What amazes me is how in the West we can have atheists, like Sam Harris, who use logic, science and reason to try and debunk religion, yet are comfortable adopting aspects of Buddhism without giving it the same level of intellectual critique as other faith systems. Sure, meditation might help someone with anxiety, but the suffering and purpose of anxiety still remains unaddressed. Suffering and it’s purpose are key considerations of the Buddhist faith and reasonable questions for all faiths. If we don’t access these answers in our belief system, what have we really gained?

Window dressing.

If a person tries and practice Buddhism from an atheistic vantage point, then the only option is to barely scratch the surface and merely pay lip service to 2500 years of practice. If the truths are in fact true and taken deep upon the heart along with the practice, then there can be no atheistic expression of Buddhism, for enlightenment and freedom from suffering (Nirvana) are not intrinsic to the life which remains untransformed by Buddhism. A phototropic celebrity from the West may lay claim to Buddhism, but clearly have missed it.

Once again, we find that “something more” which lies beyond and through it all continues calls the human heart into deeper devotion to that Thing beyond the thing. We saw this in Abraham in Judaism, in Hagar in Islam, it’s at the heart of Atman (soul’s) journey in Hinduism, and here it is again in Buddhism.

What is it that calls us all? Is it an object? Or a subject?

Just how spiritual is it to temper ones affections, or to counter one’s instinct, or to detach from those things for which we really want to attach ourselves? The True Buddhist knows, as C.S. Lewis said, “That which tempers the instinct cannot itself be the instinct.” The True Buddhist knows and learns how to relate to that which tempers our most ill-tempered parts. The spirituality of practicing presence, is the same spirituality as admitting there is a presence, a consciousness, which is there beyond and through our own.
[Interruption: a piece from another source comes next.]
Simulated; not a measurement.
{"formula": "Ti3VS6", "space_group": "R-3", "property": "magnetic moments under pressure", "method": {"name": "r²SCAN, from cells of slightly less and more volume with the shape and atoms relaxed, at 0 K", "program": "dft", "known_error": "In our tests of r²SCAN on three strongly magnetic metals, the net moment's fall with pressure was within 12% of the measured one in two of them, but three times too small in YFe₂, and in 29 crystals whose d ln m/d ln V was 1 or more, another meta-GGA found no magnetic order in half, and typically differed by a factor of two in the rest."}, "notes": ["The remaining notes are on the crystal's structure and ground state.", "Without a U, r²SCAN can turn an insulating sulfide or selenide with moments into a metal, as r²SCAN did GaV₄S₈ in our tests, though most such metals had no gap in HSE06 either.", "r²SCAN can give a metal moments that are too large, or that the real one lacks, and can choose the wrong order."], "caution": "Some of these results are doubtful; see the notes after them.", "structure": {"cell": {"a": 5.921, "c": 17.581}, "sites": [["Ti", "3a", 0, 0, 0], ["Ti", "6c", 0, 0, 0.3298], ["V", "3b", 0, 0, 0.5], ["S", "18f", 0.003, 0.3381, 0.2509]], "relaxed_in": "r²SCAN", "starting_structure": "a calculated one from the Materials Project"}, "values": {"log_moment_slope_with_log_volume": null, "hydrostatic_bulk_modulus_GPa": 67.7}, "ground_state": {"method": "r²SCAN", "program": "dft", "energy_above_hull_meV_per_atom": 0, "magnetic_order": "antiferromagnetic"}, "notes_on_the_results": {"notes": ["With 2% less and more volume (steps of 0.02 in ln V), and the shape and atoms relaxed, in the same magnetic order, the pressure changes by +1.38 and −1.32 GPa, which is a bulk modulus of 67.7 GPa. Each 1% of volume changes a by 0.30% and c by 0.39%.", "The integral of the spin density's size, which is 0.34 μB per atom, changes by −8.79% when squeezed and by +5.06% when stretched. Those make no single slope, as where the spin state changes. The squeezed side alone gives a d ln m/d ln V of 4.40 and the stretched side 2.53, and neither counts as a result.", "The remaining notes are on the crystal's structure and ground state.", "In its magnetic order, a distortion strains the crystal by up to 0.3% and shifts atoms by up to 0.03 Å, which is averaged out in the structure that is given."]}, "run_times": {"this_property": ["r²SCAN relaxation in a fixed cell, 11 runs (20 atoms, 280 k-points, spin-polarised): from 87 s to 8.1 min (both of those: 4 steps) on 16 vCPUs, summing to 44 min."]}}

By now in this series you should be able to plot our trajectory. Each system of faith is like a unique finger pointing to that which is beyond everything. Each trying its’ best to bring about the best version of the human race and each falling prey to the worst aspects of humanity in the process. Does this mean that all religions should be abandoned? Surely not. But it does show us the futility of pretending that our life is somehow un-monitored. The fact that we, ourselves, strive for self consciousness opens up the discussion far beyond the practice of any faith. Perhaps Buddha’s greatest gift to the world is the monitored life. Self-consciousness is enlightenment.

Buddhism deserves to be practiced as far as it goes. Yet, like Judaism, Christianity, Islam, and Hinduism, the devotees end up satisfying their ontological longings from the practice itself and not from the destination to which the practice was intended to deliver us. How many really want to be taught by austerity?

Our post-modern culture thinks it wants to get all out of religion. Until the existential pain of existence proves to be more than we can handle. So fearing the getting all in to a religion, our practice has become the skimming of one or all religions instead. And this reveals an aspect of our humanity that our world is seeking to avoid. Buddhism is not afraid to look deeply into our humanity and ask for a change. That change, will however cost us. It cannot be a surface level attestation or some milk-toast practice. If we begin down this road of enlightenment, we quickly discover just how dark we are and just how hard it is to change. So the question remains:

What do we do with evil, when it’s not in our will to overcome it?